Walk into any TV newsroom and it is likely that you will hear the scanners blaring away in the background.

Most that work in the newsroom block out the scanner noise, but the folks on the desk keep it tuned, even while doing 10 other things.

But, for the TV people working in Palm Springs, the scanners just got a lot less active.

The governmental body behind the police radio system covering five law enforcement agencies in the Coachella Valley says it has decided to limit the radio system to law enforcement personnel, a move that would cut off access to local journalists.

The Eastern Riverside County Interoperable Communications Authority, or ERICA, which operates the encrypted radio channels used by local police in Beaumont, Cathedral City, Desert Hot Springs, Indio and Palm Springs, said the policy change is necessary in order to comply with laws protecting privacy and safety.

But local news outlets say the move will do the opposite, endangering the public by hampering media coverage of disasters like earthquakes or active shooters.

Since it launched in 2010, ERICA has allowed The Desert Sun, KESQ, KMIR and City News Service to listen to its radio system, which is not available to the general public. In November, ERICA alerted the four news outlets it had decided to revoke their access to the broadcasts.

The radio at KESQ went silent shortly thereafter.

They say the goal is to safeguard the privacy rights of violent crime victims and minors as well as the safety of officers.

Adam Scott Wandt, an assistant professor of public policy at John Jay College of Criminal Justice in New York, said law enforcement agencies must balance the imperative to protect officers, crime victims and the general public with the need to be “open and transparent.”

“I can think of very little reason to keep the legitimate media out of law enforcement communications,” he said.

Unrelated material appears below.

Relaxed structures from a DFT study of an interstitial O2 molecule in amorphous In-Ga-Zn oxide (In:Ga:Zn = 1:1:4)

They can include metastable forms and reference structures, such as a clean host or a free molecule. Learned potentials proposed many of the starting structures, and made any amorphous part.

Kelly McBride of The Poynter Institute, a nonprofit journalism school in St. Petersburg, Florida, said journalists should consider police scanners or similar tools used to monitor police radio communications as a way to prompt inquiry into developing situations, rather than a source of fact. At the same time, she said, journalists should maintain the ability to report about police misconduct that may come to their attention through scanner communications.

“You don’t want to agree to cover for (law enforcement), but you do want to agree that you would verify that what you’re reporting is true and accurate and in proper context,” she said.

Local news outlets said ERICA did not cite a single instance of the media misusing its access to ERICA prior to its decision to revoke access.

“Thousands of police and emergency agencies across the state and country permit such access, and do not find it in conflict with privacy and other laws,” Makinen said.